Besides my own sharings, I usually see that adage quoted by the kind of earnest, stalwart, sheltered and insular friends who accused me of “rebelling against the church” if I dislike a certain private devotion, or if my politics are not what they’d like. As far as I can tell, they use this quote to mean that if they believe a thing is true, they don’t have to do any kind of work in presenting the truth convincingly; they don’t have to have any thought for the feelings, experiences and background of the person they’re talking to. They don’t have to do any exegesis or thinking. They merely have to make a statement or drop a Bible verse, plump it into the middle of a conversation without context, and that verse will attack the infidel just like a lion, eviscerate the poor heathen, next thing you know she’ll either come crawling to you for Baptism or descend into hell. Just comment “before I formed you in the womb, I knew you” on a pro-abortion person’s Facebook thread, and you’ve let the mighty lion of truth loose to do its work. Copy and paste a wordy, opaque passage from the Summa Theologica into an email to your friend the undergraduate English major, and you’ll have taught him all there is to know about Catholic Social Teaching.  Bonus points if it’s in Latin. Quote a Q and A from the Baltimore Catechism at your Calvinist uncle and you’re golden. You can make that little hand-dusting gesture and count your day’s evangelization work as done. Anyone who doesn’t get your point is being obstinate on purpose.

And then there are the people who take it a step further. They abuse people, and then hide behind the Lion of Truth to shirk responsibility. They scream “fatass” at an overweight woman, and claim they were just worried about her health. They’re rude as they can be to an unwed mother, and if you object they inform you that they were “calling her out in love.” I have seen the nastiest, meanest bullying whitewashed by claiming that the bully was only being truthful.

I don’t doubt that some people think differently about the truth being like a lion, but that does seem to me to be the way the adage is interpreted.

Now, this might be a good time to tell you that Saint Augustine did not actually write that quote.  I haven’t read all through Augustine myself, but I knew it didn’t sound like Saint Augustine. I researched it a bit, and found that it’s bogus.  It’s actually a paraphrase of a quote from somebody named Charles Spurgeon.

How do you like that?

All the pushy people sharing that quote about truth, lovingly attributing it to Augustine, are unleashing a lie.

That pleases me just a little too much.

Very well. What is truth like, if it’s not like a lion you can unleash to claw your ideological enemies to bits? The Truth is a person. That person’s name is Christ.

If you’re witnessing to the Truth, you are witnessing to the Person of Christ. If you are deliberately opaque out of laziness or pride, you’re bearing false witness to Christ. If, God forbid, you hurt and torment someone in order to spur them to conversion, you’re bearing false witness to the Truth. Lack of charity in the name of Truth is a lie, because the Truth is Perfect Charity. “Calling someone out in love” in a way that tramples on the Golden Rule is a lie, because the Truth is Perfect Justice.

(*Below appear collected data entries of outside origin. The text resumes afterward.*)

DFT results

Compound & Symmetry & System & Functional & Remark & Result \\
\hline
La6SiGe2Se3 & C2/m & - & r²SCAN & - & a 19.20 angstrom; cell parameter along the b axis 4.393 angstrom; lattice constant c 8.818 angstrom \\
hexagonal Sc$_{3}$CuCd$_{3}$Si$_{2}$ & P-62m & - & SevenNet-l3i5 (machine-learned potential) & - & elastic tensor component C$_{44}$ 42.10 GPa; highest Γ-point phonon frequency of the simulation cell 275.3 cm-1; Voigt-Reuss-Hill Poisson ratio ν$_{VRH}$ 0.348; longitudinal sound velocity v$_{l}$ (polycrystalline) 4.862 km s⁻¹; transverse elastic wave velocity in the polycrystal 2.347 km s⁻¹; Debye temperature from elastic constants 294.0 K \\
monoclinic Ge$_{5}$Si & P2$_{1}$/m & - & PET-MAD-S 1.6 (machine-learned potential) & - & polycrystalline shear modulus in the Voigt-Reuss-Hill approximation 39.98 GPa; modulus of elasticity (Hill average) 99.97 GPa; Voigt-Reuss-Hill Poisson ratio ν$_{VRH}$ 0.250; hardness (Vickers, empirical estimate) 6.037 GPa; longitudinal sound velocity v$_{l}$ (polycrystalline) 4.983 km s⁻¹; transverse elastic wave velocity in the polycrystal 2.876 km s⁻¹ \\
SrMg3La2 & P4/mmm & (110) surface, 11.3 Å film & HSE & - & workfunction 3.00 eV \\
orthorhombic ScPtAl(001) surface & Pnma & t$_{film}$ = 3.8 Å & HSE & - & electronic density of states near the Fermi level (within about 0.2 eV) 0.512 states/eV per atom \\
tetragonal Ti$_{4}$Fe(100) surface & I4/m & t$_{film}$ = 10.6 Å & vdW-DF-cx & - & electronic density of states near the Fermi level (within about 0.2 eV) 1.326 states/eV per atom \\
BeCdZnTe3 & P3m1 & (11-20) surface, 8.5 Å film & r²SCAN & - & electron affinity χ 3.22 eV \\
orthorhombic Ta$_{2}$Cu & Fmmm & - & r²SCAN & - & electronic density of states near the Fermi level (within about 0.4 eV) 0.721 states/eV per atom \\
Bi2Si2O7 & C2/m & - & GGA-PBEsol & without LO-TO splitting & highest phonon wavenumber at q = 0 (without LO–TO splitting) 1030 cm-1 \\
monoclinic HPbOI & C2/m & sheet, number of layers: 3 & BEEF-vdW & - & computed E$_{g}$ (direct) 2.292 eV \\
BaMgAg2In & I-4m2 & (100) surface, 9.0 Å film & GAM & - & computed E$_{g}$ 0.00 eV \\
PdCo$_{2}$Ta$_{4}$Se$_{12}$ & - & sheet & GGA-PBEsol & - & workfunction 5.07 eV \\
K2TiFeO6 & P4mm & neutral Fe vacancy, 40-atom cell & r²SCAN & - & mean radial shift ⟨Δr⟩ of the defect's first neighbours (negative if inward) -0.403 angstrom; greatest distance moved by any host atom 1.861 angstrom \\
rhombohedral SrAu$_{2}$Cu(10-10) surface & R-3m & t$_{film}$ = 7.7 Å & HSE & doubtful & electronic density of states near the Fermi level (within about 0.2 eV) 0.259 states/eV per atom \\
BaSr8Ca4 & I4/m & (100) surface, 14.8 Å film & SevenNet-l3i5 (machine-learned potential) & - & γ$_{surf}$ 0.18 J m-2 \\
α-Ga$_{2}$O$_{3}$ & R-3c & Fe-on-Ga substitution (Fe$_{\mathrm{Ga}}$), 1/16 substitution & LDA+U & - & total spin magnetic moment of the cell 5 Bohr magnetons; maximum site-projected spin moment 4.198 Bohr magnetons \\
trigonal ZrTiSn$_{2}$Se$_{8}$ & P3m1 & - & r²SCAN+D3(BJ) & - & a 3.753 angstrom; lattice constant c 24.65 angstrom \\
beta-Ca$_{3}$N$_{2}$ & - & Zn-on-Ca substitution (Zn$_{\mathrm{Ca}}$), 1/18 substitution & r²SCAN+D3(BJ) & - & substitution energy E$_{sub}$ 1.56 eV \\
rhombohedral Pt$_{3}$Se$_{4}$ & R-3m & P-on-Se substitution (P$_{\mathrm{Se}}$) (site 2 of 2), 1/16 substitution & r²SCAN & doubtful: it includes the strain energy of another functional's geometry & substitution energy E$_{sub}$ -0.17 eV \\
Nb3N & Pnma & Ti substituting for Nb (14-fold site), 1 in 24 & r²SCAN & - & electronic density of states near the Fermi level (within about 0.4 eV) 0.509 states/eV per atom \\
monoclinic TiSn$_{3}$S$_{4}$Te$_{4}$ & Cm & Cl-on-Te substitution (Cl$_{\mathrm{Te}}$) (site 1 of 3), 1/8 substitution & GGA-PBEsol & - & computed E$_{gap}$ (HOMO-LUMO) 0.000 eV \\
orthorhombic PbGaBO$_{4}$ & Pnma & Si-on-Ga substitution (Si$_{\mathrm{Ga}}$), 1/4 substitution & r²SCAN & - & a 6.866 angstrom; cell parameter along the b axis 5.838 angstrom; lattice constant c 8.133 angstrom; avg. dopant–NN distance (6 neighbors) 1.816 angstrom; change in cell volume per atom -5.391 % \\
triclinic Ta$_{2}$WSnS$_{8}$ & P1 & P-on-S substitution (P$_{\mathrm{S}}$) (site 4 of 8), 1/16 substitution & SOGGA11 & - & electronic density of states near the Fermi level (within about 0.4 eV) 0.311 states/eV per atom \\
triclinic Ge$_{7}$S$_{3}$SeTe$_{3}$ & P1 & - & GGA-PBEsol & - & a 3.963 angstrom; cell parameter along the b axis 4.157 angstrom; lattice constant c 19.98 angstrom \\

The Truth is indeed a Lion, the Lion of Judah who is the Lamb of God. The Truth does not break bruised reeds or quench smoldering wicks. The Truth speaks in parables, in sermons and most of all through actions, through His outpouring of compassion and charity. The Truth is Love– not selfish love that cages the beloved in shame but perfect love that sets the beloved free. Let the Truth possess you. Never do anything that the Truth wouldn’t do. Then you’ll have no need for a defense before the Just Judge.

There, I fixed the quote. You can attribute it to me, if you’d like. And here’s a real Saint Augustine quote for you:

Do you wish to rise? Begin by descending. You plan a tower that will pierce the clouds? Lay first the foundation of humility.
 And stop blaming Saint Augustine when you’re just being rude.